Documentation ¶
Overview ¶
Package scraper contains an implementation of the tool interface for a web scraping tool.
Index ¶
Constants ¶
const ( DefualtMaxDept = 1 DefualtParallels = 2 DefualtDelay = 3 DefualtAsync = true )
Variables ¶
var ErrScrapingFailed = errors.New("scraper could not read URL, or scraping is not allowed for provided URL")
Functions ¶
This section is empty.
Types ¶
type Options ¶
type Options func(*Scraper)
func WithAsync ¶
async: The boolean value indicating if the scraper should run asynchronously. Returns a function that sets the async option for the Scraper.
func WithBlacklist ¶
WithBlacklist creates an Options function that appends the url endpoints to be excluded from the scraping, to the current list
Default value:
[]string{ "login", "signup", "signin", "register", "logout", "download", "redirect", },
blacklist: slice of strings with url endpoints to be excluded from the scraping. Returns: an Options function.
func WithDelay ¶
WithDelay creates an Options function that sets the delay of a Scraper.

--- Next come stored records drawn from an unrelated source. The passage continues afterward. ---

## Au3CsK2Sb2 [R-3m]
r2SCAN meta-GGA results
a-axis length: 6.422 Å
unit cell dimension c: 21.81 Å

## (100)-oriented MnPdSi2Y surface [I-4m2], 4.0 Å thick film
r2SCAN meta-GGA results
surface formation energy: 1.43 J/m^2

## PdGa4Al [I4/mcm], neutral Ga-on-Al antisite, 24-atom cell, from the pure elements
PET-OMAD-S (machine-learned potential) results
formation energy: 0.16 eV

## (100)-oriented P2W surface [Cmc21], 4.7 Å thick film
GAM results
remark: doubtful: it includes the strain energy of another functional's geometry
surface formation energy: 2.22 J/m^2

## (110)-oriented Ag5Ti2 surface [I4/mmm], 8.2 Å thick film
DFT (PBEsol) results
work function: 4.17 eV

## rhombohedral AlLaO3, lead at the aluminum position (Pb_Al), 25% Pb doping
r²SCAN+rVV10 results
net magnetic moment of the simulation cell (spin only): 1 μB
max. atomic spin moment m_s: 0.279 μB

## (010)-oriented S5Sc6Si surface [C2/m], 5.5 Å thick film
DFT (PBEsol) results
surface formation energy: 1.17 J/m^2

## MgVO2 [C2/m], Sr substituting for Mg, 1 in 8
HSE06 hybrid DFT results
calculated widest gap in the density of states around E_F: 2.520 eV
calculated highest occupied to lowest unoccupied eigenvalue gap: 2.520 eV
net magnetic moment of the simulation cell (spin only): 0.000 μB
max. atomic spin moment m_s: 2.586 μB

## ordered Sn0.0625Ge0.875Si0.0625 [P3m1]
PET-OMAD-S (machine-learned potential) results
heat of formation: 0.02 eV per atom

## VNi3, (10-10) film, about 8 Å thick, with Cu for the outermost Ni
BEEF-vdW results
mean density of states in a window of roughly ±0.2 eV centred on E_F: 0.799 states/eV per atom

## HfPd6Sc [P4/mmm], copper at the palladium position (Cu_Pd) (next to 8 Pd and 4 Sc), substituted fraction x = 1/24
HSE06 hybrid DFT results
remark: doubtful: it includes the strain energy of another functional's geometry
substitution energy E_sub: 0.75 eV

## MgCd2HgSe4 [I-42m]
DFT-LDA results
V/N: 27.2 A^3/atom

## AlInLa2Pd4 [P-3m1]
HSE06 hybrid DFT results
calculated band gap: 0.00 eV

## Mn3Al3Si2Ge [Fmm2]
DFT-LDA results
remark: doubtful
electron band mass: 0.98 m₀

## (100)-oriented Nb5Ni surface [Cmmm], 9.1 Å thick film
HSE06 hybrid DFT results
work function: 4.35 eV

## gamma′-GaSe, freestanding sheet, number of layers: 3
PBEsol+D3 results
energy of cleavage: 0.34 J/m^2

The delay parameter specifies the amount of time in milliseconds that the Scraper should wait between requests.
Default value: 3
delay: the delay to set. Returns: an Options function.
func WithMaxDepth ¶
WithMaxDepth sets the maximum depth for the Scraper.
Default value: 1
maxDepth: the maximum depth to set. Returns: an Options function.
func WithNewBlacklist ¶
WithNewBlacklist creates an Options function that replaces the list of url endpoints to be excluded from the scraping, with a new list.
Default value:
[]string{ "login", "signup", "signin", "register", "logout", "download", "redirect", },
blacklist: slice of strings with url endpoints to be excluded from the scraping. Returns: an Options function.
func WithParallelsNum ¶
WithParallelsNum sets the number of maximum allowed concurrent requests of the matching domains
Default value: 2
parallels: the number of parallels to set. Returns: the updated Scraper options.
type Scraper ¶
func New ¶
New creates a new instance of Scraper with the provided options.
The options parameter is a variadic argument allowing the user to specify custom configuration options for the Scraper. These options can be functions that modify the Scraper's properties.
The function returns a pointer to a Scraper instance and an error. The error value is nil if the Scraper is created successfully.
func (Scraper) Call ¶
Call scrapes a website and returns the site data.
The function takes a context.Context object for managing the execution context and a string input representing the URL of the website to be scraped. It returns a string containing the scraped data and an error if any.
func (Scraper) Description ¶
Description returns the description of the Go function.
There are no parameters. It returns a string.